John changes as needed, and masterfully so. You would be hard-pressed to find any coach in NFL history who won big with quarterbacks as different as Joe Flacco and Lamar Jackson. John’s Ravens have been a model for how to win with old-school defense and toughness, but he was also one of the first already-successful head coaches to embrace analytics-driven fourth-down decisions—without being a prisoner to analytics. In 16 seasons, John has had seven offensive coordinators, five defensive coordinators and two losing records.
Jim needs to change. Not jobs or cities, as people commonly assume; he needs to change something every day. Football coaches, as a rule, are drawn to the order that the sport provides. Order brings predictability, predictability is soothing, and this, to a typical football coach, is heresy:
“What Jim will do every once in a while … ‘we’re practicing at 3:20. Be out here ready to go,’” Jack says. “And then about maybe an hour or so before, a half day before, he’ll go, ‘Let’s not do that.’”
There are coaches who have worked for Jim who would laugh at the idea this happens “once in a while.” Everything in Jim’s program is subject to change at any time—in part because Jim wants people on edge, and also because he does not believe any task is beneath him. He goes where his mind takes him, and if that means spending 45 minutes on something a low-level assistant was planning to do, then that’s what he does.
John is 61 now. Jim is 60. They are nearing the age their father was when he retired. Neither man seems close to retirement, but one can at least imagine what John would be like if he stopped coaching. He would, for example, be fantastic on TV. It is harder to envision Jim without a team to coach; Jack says, perhaps half-jokingly, “I don’t know what he would do. There’s only so much lawn you can cut or chickens you can feed.”
Jack tries to keep his football opinions to himself until one of his sons asks, “Whaddya think?” Then he sees an opening and dives in. But he says they really don’t ask that often.

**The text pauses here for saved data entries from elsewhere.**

First-principles data

crystal & symmetry & system & functional & remark & result \\
\hline
InGaZnO4 in the amorphous phase & - & In atom (bonded to 6 O at 2.04 to 2.53 Å), defect-free, melt-quenched sample 8 & r2SCAN with semicore states & such values missed their lab check, which had only other elements; a learned potential made the glass & quadrupole coupling constant C_Q of ¹¹⁵In -250 MHz \\
Si(111) surface with each topmost Si atom bonded to one F atom & - & etch step (*Si)2SiF2 + H2O(g) → (*Si)SiF2(OH) + *SiH (H2O breaking the Si-Si back bond; once the site has reacted with 1 F2), lateral cell size: 1.15 nm² & HSE06-D3(BJ)//r2SCAN+rVV10 with a ωB97M-V cluster correction & not checked against measurements; an adsorbed atom starts beneath the surface & E_ads of the reactant (negative if bound) -0.33 eV \\
Heusler AlScPd2 & - & Fuchs–Sondheimer p = 0, no grain-boundary scattering, averaged over orientations & r2SCAN + a Boltzmann size-effect model & not checked against measurements; its bulk resistivity comes from a calculation that missed its lab check; the lattice has imaginary phonons at 295 K in one or more functionals & resistivity of a 5 nm wide square wire at 295 K 42.2 uOhm cm; resistivity of a 10 nm wide square wire at 295 K 31.3 uOhm cm; resistivity of a 20 nm wide square wire at 295 K 25.9 uOhm cm; resistivity of a 50 nm wide square wire at 295 K 22.9 uOhm cm \\
atomic O adsorbed on Si-terminated tetragonal MoSi2(112) precovered with 12.1 O per nm² & - & periodic surface cell of 1.24 square nanometres & rev-vdW-DF2 & the surface itself rearranges; the layer rearranges into a higher form than its reference, and a lower one may exist; the layer has a lower arrangement that the search missed; may include a further rebuilding of the surface & sum of net atomic Bader charges over the adsorbate -1.59 e; ΔΦ (after minus before adsorption) 0.18 eV; highest harmonic vibrational frequency of the adsorbate 753 cm^-1 \\
(100) slab in vacuum with 8 cation layers cleaved from bulk rock-salt MgO (space group Fm-3m) & - & in-plane cell optimized, areas taken as A0 (as cut), no surface passivation & r2SCAN+rVV10 & not checked against measurements & avg. bond length of surface O (CN = 5) 2.08 Å; mean Bader charge qB of μ_5-O at the surface -1.67 e \\
transition state of the gas-phase reaction Al(CH3CH(CH3)O)(CH3)2 + cyclo[OSiH2OSiH2] → Al(OSiH2OSiH2CH3)(CH3CH(CH3)O)(CH3) & - & singlet path; second reactant: a molecular model of a siloxane ring of two Si; surface modeled: silica & ωB97X-D3(BJ) & - & imaginary frequency magnitude 180 cm^-1; length of the extra aluminum-silicon bond connecting the two reaction partners 2.84 Å; Al-Si MBO (additional reactant–reactant bond) 0.12; q_Hirshfeld (first reactant fragment) 0.12 e \\
β-Si3N4(0001) bearing 6.0 NH2 groups and 6.0 NH groups per nm² & - & reaction N-H* + HfCl4 → N-HfCl3* + HCl (first ligand exchange), 1.50 nm² simulation cell & transition-state theory on RPBE//r2SCAN+rVV10 & r2SCAN+rVV10 missed its lab check on barriers; a lower path may exist; the products lie above the transition state & lg(r/s⁻¹) per free surface site, gas → TS, 1 Torr, 100 °C -14.1; lg(r/s⁻¹) per free surface site, gas → TS, 1 Torr, 200 °C -11.0; lg(r/s⁻¹) per free surface site, gas → TS, 1 Torr, 300 °C -8.9; lg(r/s⁻¹) per free surface site, gas → TS, 1 Torr, 400 °C -7.5 \\
carbon & Fd-3m & tensile axis ∥ [111], all other σij = 0 & r²SCAN & - & smallest Christoffel matrix eigenvalue ρv² over all directions at 12.5% tensile strain 41.6 GPa \\
Ru(0001), with a quarter layer of O in hcp hollows (2×2) & - & Cl atom (in Cl2Si; bonded to Si) of reacted SiHCl3 (split into Cl2Si (on O and Ru), H (on Ru) and Cl (on Ru)), coverage 0.99 per nm² & r2SCAN ΔSCF on r2SCAN+rVV10 geometries & not checked against measurements; other products may be lower & Cl 2p3/2 XPS chemical shift referenced to Cl bonded to Si in the free SiHCl3 molecule after addition of the adsorbate-free surface's work function -2.64 eV; initial-state term of ΔEB(Cl 2p3/2) relative to Cl attached to Si in SiHCl3 gas, after adding the work function Φ of the adsorbate-free surface -0.40 eV; Cl 2p3/2 core-level shift minus its initial-state part, both relative to Cl bonded to Si in gas-phase SiHCl3 and with the adsorbate-free surface work function added -2.24 eV \\
hydroxylated (101) surface of α-cristobalite SiO2, 4.9 OH nm⁻², all single silanols & - & reaction O-H* + AlEt3 → O-AlEt2* + C2H6 (first ligand exchange), 1.63 nm² simulation cell & r2SCAN+rVV10 & - & zero-point energy correction to the activation energy from the adsorbed state -0.10 eV; change in the transition-state energy on including ZPE, versus separated reactants -0.05 eV; zero-point vibrational contribution to ΔE_ads in the pre-reaction state 0.05 eV; zero-point energy correction to the reaction energy from the separated reactants to the separated products 0.03 eV \\
Sc_Al–V_N pair at the 180° (10-10) DW in wurtzite-phase AlN & - & inversion domain boundary of zigzag IDB* type, charge state +1, defect occupying (0.333, 0.667, 0) and (0.333, 0.667, 0.5) in paraelectric-cell coordinates, wall area per defect 93 Å², wall advancing as a flat plane & HSE06 on r2SCAN+rVV10 geometries & not checked against measurements & total barrier to moving the same area of domain wall with no defect present 3.071 eV \\
(Zn, Ti)-codoped w-AlN with Zn on 16.7% and Ti on 16.7% of cation sites & - & zero pressure, one Al32Zn8Ti8N48 SQS & r2SCAN+rVV10 & not checked against measurements & cell length a 3.164 Å; unit-cell parameter c 5.029 Å \\
rutile stannic oxide & P42/mnm & oxygen vacancy next to a substitutional gallium impurity at the tin site, charge +1, atom: Ga with 5 O at 1.84 to 1.98 Å, part of the defect & r²SCAN & - & ground-state q_Bader(Ga) 1.96 e \\
HfF4 adsorbate on the clean (110) surface of molybdenum & - & adsorbed without dissociation, 0.89/nm² & r2SCAN+rVV10 & - & adsorbate charge state from Bader charge analysis (net charge, electron gain negative) -0.66 e; change in surface work function due to the adsorbate 0.24 eV \\
gaseous FeCp2 & - & name: bis(cyclopentadienyl)iron & B2GP-PLYP-D3(BJ)//ωB97X-D3(BJ) & this method's mean absolute error is over its lab check's limit & AIE 6.45 eV \\
zinc-blende InP & F-43m & vacancy of In, net spin 1 μB at charge -2 and 0 μB at charge -3 & HISS & such values missed their lab check & emission FWHM at 0 K for hole capture in charge state -3 0.15 eV \\
neutral F atom interacting with a neutral Sr atom in vacuum & - & zero of energy at infinitely separated atoms, lowest electronic state obtained & scalar-relativistic Hartree-Fock & not checked against measurements & interaction potential at an internuclear distance of 1.6 Å -0.303 eV; interaction potential at an internuclear distance of 1.8 Å -3.137 eV \\
Si substituting for Co at the coincidence interface of B20 CoSi(001) with bcc Ta(110) & - & one antisite atom per 1.15 nm², matched at 6:15 surface cells, rotated by 1°, Ta strained by 2.7% and -3.2% & r²SCAN & not checked against measurements; an idealized interface, with no sites tried inside the Ta; the host has moments that may be an artifact; the interface was relaxed in a higher electronic state; the conductor would break within itself first & ΔE_seg (free surface) for an antisite atom moving from a bulk CoSi substitutional site onto the CoSi fracture surface, negative if bound -2.49 eV \\
the reaction CH2C* → CHC* + H* on Al/Rh-terminated RhAl(110) & - & - & rev-vdW-DF2 & - & transition-state C–H bond length for the bond being broken 1.51 Å; rigid-slab imaginary frequency at the first-order saddle point, given as a positive number 815 cm^-1; Q_ads^TS (Bader, net) -1.02 e; ΔZPE‡ (forward) -0.16 eV \\
neutral Ti atom interacting with a neutral Bi atom in vacuum & - & lowest state found, E_int/Vnn, with Vnn the nuclear repulsion energy & scalar-relativistic r2SCAN & not checked against measurements & screening function at r = 0.7 Å 0.0209; screening function at r = 0.8 Å 0.0145; screening function at r = 0.9 Å 0.0104; screening function at r = 1 Å 0.00761 \\
gaseous NHiPr & - & name: isopropylaminyl radical & B2GP-PLYP-D3(BJ)//ωB97X-D3(BJ) & - & AEA 0.69 eV \\
a-InGaZnO (In:Ga:Zn = 4:2:3) & - & In atom (bonded to 6 O at 2.06 to 2.57 Å), defect-free, melt-quenched sample 5 & r²SCAN & such values missed their lab check, which had only other elements; a learned potential made the glass & quadrupole coupling constant C_Q of ¹¹⁵In -189 MHz; electric-field-gradient (EFG) asymmetry η 0.82 \\
amorphous HfO2 surface at a coverage of 6.7 OH per nm² & - & surface O atom (bonded to 2 H and Hf; donating 2 H bonds to O; 3.0 Å below the adsorbate-free surface's top heavy atom) beside intact adsorbed hexafluoroacetylacetone (enol), surface coverage 0.84 nm⁻² & r2SCAN ΔSCF on r2SCAN+rVV10 geometries & its lab check passed, but had no case like this; one small patch, and a learned potential made the glass; at best metastable, as a reacted form is lower; a bond of the surface opens & oxygen 1s ionisation energy referred to the adsorbate-free surface's vacuum level after calibration against a single measured line 537.36 eV; XPS chemical shift of O 1s from the substrate component 3.01 eV; initial-state component of the O 1s binding energy shift with respect to the substrate line 1.43 eV; O 1s final-state shift vs. the substrate line 1.58 eV \\
gas-phase reaction Si(OCH3)3(CH2CH2CH3) + B(OH)(OSiH3)2 → Si(OCH3)2(CH2CH2CH3)(OB(OSiH3)2) + CH3OH & - & second reactant: a molecular model of boron's hydroxyl; surface modeled: silica & ωB97X-D3(BJ) & - & Si-O bond length in the first product (bond formed by the reaction) 1.66 Å; Mayer's bond order for the new silicon-oxygen bond in the first-listed product 1.03; Hirshfeld (stockholder) charge on the silicon atom at the site of reaction in the first product 0.54 e; new H–O bond length in the second product 0.96 Å; Mayer bond order (MBO) of the newly formed H–O bond in the second product 0.98 \\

In the meantime, Jim builds competition into every level of his program, steeling everybody for whatever hits them on Saturday.
John builds competition into every level of his program, steeling everybody for whatever hits them on Sunday.
And when Jack and Jackie Harbaugh aren’t in the stadium, they watch the games from home. Jack says Jackie gets too excited and stands in front of the TV, so they have to watch on separate screens. You might see a husband and wife watching the same game in different rooms. The Harbaughs see a mom and dad in their 63rd year of marriage, cheering on their famous sons.